- December 19, 2025
Loading
Winter Park’s roads may have gotten a little greener, thanks to a quiet move by the City Commission on Feb. 13 that will make electric car charging stations free to use indefinitely in the city.
“We’re taking a leadership position on this,” Commissioner Steven Leary said about the city’s newest green program, which joins sustainable living programs and health programs the city already is pushing. “We’re trying to do things healthier in a lot of ways.”
On Jan. 10 the city unveiled six new charging stations throughout the city that will add to the about 300 electric charging stations already spread out throughout Central Florida. The difference with Winter Park’s program, at least initially, is that it will continue to be free to use.
“It’s an important experiment,” Mayor Ken Bradley said about the program. “I think it encourages people to at least consider buying an electric car.”
The rationale for the free program, electric utility director Jerry Warren said, is that, aside from free charges enticing electric car buyers, the cost to set up a pay system for the charging stations would cost more than simply giving away free electricity. The city would only spend a few dollars per month at the current rate, he said.

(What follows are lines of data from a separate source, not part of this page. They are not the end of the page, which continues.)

{"formula": "In2S3", "sg": "#9", "case": "uniaxial [010] strain of -4.5%, laterally clamped", "xc": "HSE", "⟨d_NN⟩ [Å]": 2.442, "distance from sulfur to the closest atom in its first coordination shell [Å]": 2.428, "longest S bond length in the first coordination shell [Å]": 2.743}
{"formula": "CuScBaS3", "sg": "#63", "xc": "r²SCANh", "calculated electronic band gap [eV]": 1.71, "measured": "band gap 2.06 eV (powder, diffuse reflection spectroscopy)"}
{"formula": "Dy2S2Te", "sg": "#139", "xc": "HSE", "net spin moment [Bohr magnetons per atom]": 2.00}
{"formula": "ordered TiSi0.5Ge0.5", "sg": "#12", "xc": "GGA-PBEsol", "volume per atom [Å3/atom]": 14.9}
{"formula": "HfTiVS6", "sg": "P3m1", "xc": "PBEsol+DMFT", "largest local d moment surviving at long times in the paramagnet [μ_B]": 0.790, "maximum instantaneous local moment of a d shell [μ_B]": 1.881, "m*/m_band": 1.701}
{"formula": "B4P2AsSb", "sg": "P3m1", "xc": "WC", "remark": "doubtful: it includes the strain energy of another functional's geometry", "ΔH_f [eV per atom]": -0.02}
{"formula": "GaBa2O3Br", "sg": "#129", "xc": "DD-RSH-CAM", "calculated minimum direct band gap [eV]": 4.568}
{"formula": "Co3Fe", "sg": "#123", "xc": "MEAM (force field)", "volume per atom [Å3/atom]": 11.4}
{"formula": "PdCoSi", "sg": "#194", "xc": "revTPSS", "remark": "doubtful: it includes the strain energy of another functional's geometry", "ΔH_f [eV per atom]": -0.48}
{"formula": "Ru5Mo2", "sg": "#166", "xc": "r²SCAN", "N(E) within ~0.2 eV of E_F [states/eV per atom]": 1.110}
{"formula": "InCo2Nb2", "sg": "#127", "xc": "GAM", "N(E) within ~0.2 eV of E_F [states/eV per atom]": 0.782}
{"formula": "In3Ru", "sg": "#136", "case": "(110)-plane biaxial strain: +1.5%, cell clamped out of plane", "xc": "HSE", "calculated electronic band gap [eV]": 0.58}
{"formula": "Ag3GeF7", "sg": "R3m", "xc": "GGA-PBEsol", "unit-cell parameter a [Å]": 7.081, "lattice parameter c [Å]": 9.824, "theoretical density [g/cc]": 6.180, "⟨d_NN⟩ [Å]": 2.053, "distance from silver to the closest atom in its first coordination shell [Å]": 2.436, "longest Ag bond length in the first coordination shell [Å]": 2.555}
{"formula": "IrLiSi2O6", "sg": "#146", "xc": "MACE-MPA-0 (machine-learned potential)", "bulk modulus B_0 [GPa]": 193}
{"formula": "GdSCl", "sg": "P4/nmm", "xc": "r²SCAN", "net spin moment [Bohr magnetons per atom]": 2.33}
{"formula": "Pd3RhFe4", "sg": "#123", "xc": "r²SCAN", "N(E) within ~0.2 eV of E_F [states/eV per atom]": 0.708, "spin polarization near the Fermi level [%]": -65.87, "largest local spin magnetic moment μ_spin [μ_B]": 3.361}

Though they were officially unveiled in January, the stations were already in use since late November, topping off batteries at the Public Safety Building, Garfield Avenue at the north of Central Park, the public parking lot at the Amtrak Station, the City Hall parking lot, Hannibal Square parking lot and the Azalea Lane Tennis Center.
With totals from December and January already in the books, city staff discovered that the stations had only charged cars 31 times so far, with an average use of 2.9 kilowatt hours. That’s about half the average charge consumption reported by ChargePoint America, which locates where charging is available and tracks electric car use.

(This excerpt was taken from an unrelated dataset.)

With HSE06 with spin-orbit coupling where it matters, at 300 K, we obtain for HgAl<sub>2</sub>Te<sub>4</sub> (I-42m) (carriers: holes) a density-of-states mass of the holes in HSE06 of 0.38 mₑ.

The 10 charges that occurred in December averaged 3.5 kilowatt hours per charge. In January the number more than doubled to 21 charges, but the kilowatt hours per charge dropped to 2.7 per charge.
At that rate, the city would need about 50 percent more users beyond the projected 50 charges per month before it would break even on the program.

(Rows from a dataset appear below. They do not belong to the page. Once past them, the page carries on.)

Simulation summary

Calculations on the (110) surface of B2 TiCo (film thickness 10.5 Å) with PBEsol yield a density of states within about 0.2 eV of the Fermi level of 0.921 states/eV per atom, a spin polarisation near the Fermi level of 13.34 % and a largest spin moment on one atom of 0.538 μB.

Calculations on a two-dimensional crystal of 3R-tantalum disulphide (R3m) (1 ML) with PBE+D3(BJ) yield a formation energy of -1.1 eV/atom.

With PBEsol, we obtain for FeCoNiAl (P4mm) a lattice constant a of 2.877 Å, a lattice constant c of 5.521 Å, a density of 7.282 g/cm³, a mean distance to the nearest neighbour of 2.439 Å and a shortest distance between two atoms of 2.415 Å.

With LDA, we obtain for ordered LiAl0.25Ga0.75C (P-43m) a calculated band gap of 1.1 eV.

Calculations on TiMo3N4 (P6_3/mmc) with r²SCAN yield a density of states within about 0.4 eV of the Fermi level of 0.445 states/eV per atom.

Calculations on the (001) surface of Ta2NbSi6 (C222) (film thickness 19.8 Å) with rev-vdW-DF2 yield a work function of 4.6 eV.

With optB88-vdW, we obtain for a two-dimensional crystal of ordered WS0.5Se1.5 (Pmc2_1) (layer count 2) (remark: doubtful) an ionization energy of 5.5 eV.

Calculations on a Ta-for-W substitution in ordered W0.5Mo0.5Te2 (P-6m2) (-1.6% biaxial strain in the (0001) plane, 1/4 doping) with rev-vdW-DF2 yield a lattice constant a of 3.478 Å, a lattice constant c of 14.27 Å, a mean distance from the doped site to its 6 nearest neighbours of 2.784 Å and a change in volume per atom of 0.442 %.

With PBE, we obtain for Tl2Ti2AsPSe10 (Cm) a volume of 31 Å³/atom.

With LDA, we obtain for BiSbTe3 (R3m) (remark: doubtful: the gap is so narrow that the bands may be crossed or inverted) a calculated band gap of 0.0 eV.

Calculations on Ta substituting for W (site 1 of 2) in TiW4Ru5 (P4/mmm) (12.5% Ta) with MS2 yield a density of states within about 0.4 eV of the Fermi level of 0.847 states/eV per atom.

With LDA, we obtain for AlBN2 (P-4m2) (under -1.2% of biaxial strain in the (001) plane) a lattice constant a of 2.743 Å and a lattice constant c of 4.134 Å.

Calculations on a two-dimensional crystal of ordered GaTe0.5Se0.5 (R3m) (1 ML) with PBE+D3(BJ) yield a mean distance to the nearest neighbour of 2.514 Å, a height between the outermost atoms of 4.909 Å and a lattice constant a of 3.929 Å.

Calculations on a neutral vacant Zn site (site 6 of 7) in ZnS (zinc(II) sulfide) (Cm) (Zn-rich case, periodic cell with 42 atoms) with PBEsol yield a formation energy of 4.1 eV.

With HSEsol, we obtain for a two-dimensional crystal of Sb2Te3 (antimony tritelluride) an ionization energy of 5.4 eV.

With PBE, we obtain for a W-for-Nb substitution in Ta2NbN3 (P-6) (site fraction 1/6) a lattice constant a of 5.229 Å, a lattice constant c of 2.920 Å, a mean distance from the doped site to its 6 nearest neighbours of 2.157 Å and a change in volume per atom of -0.304 %.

The city may reconsider charging drivers to top off their batteries in the future, at a rate of 12 cents per kilowatt hour, according to Warren’s estimate. That would cost the average user of the system only 35 cents per charge.
Until more drivers are enticed into buying electric cars, Bradley said that he thinks it’s worth giving away.
“If everybody was driving an electric car, I’m sure we wouldn’t be giving it away for free any more,” Bradley said. “But it’s kind of like a new business in town; maybe they give a few cookies away at the start.”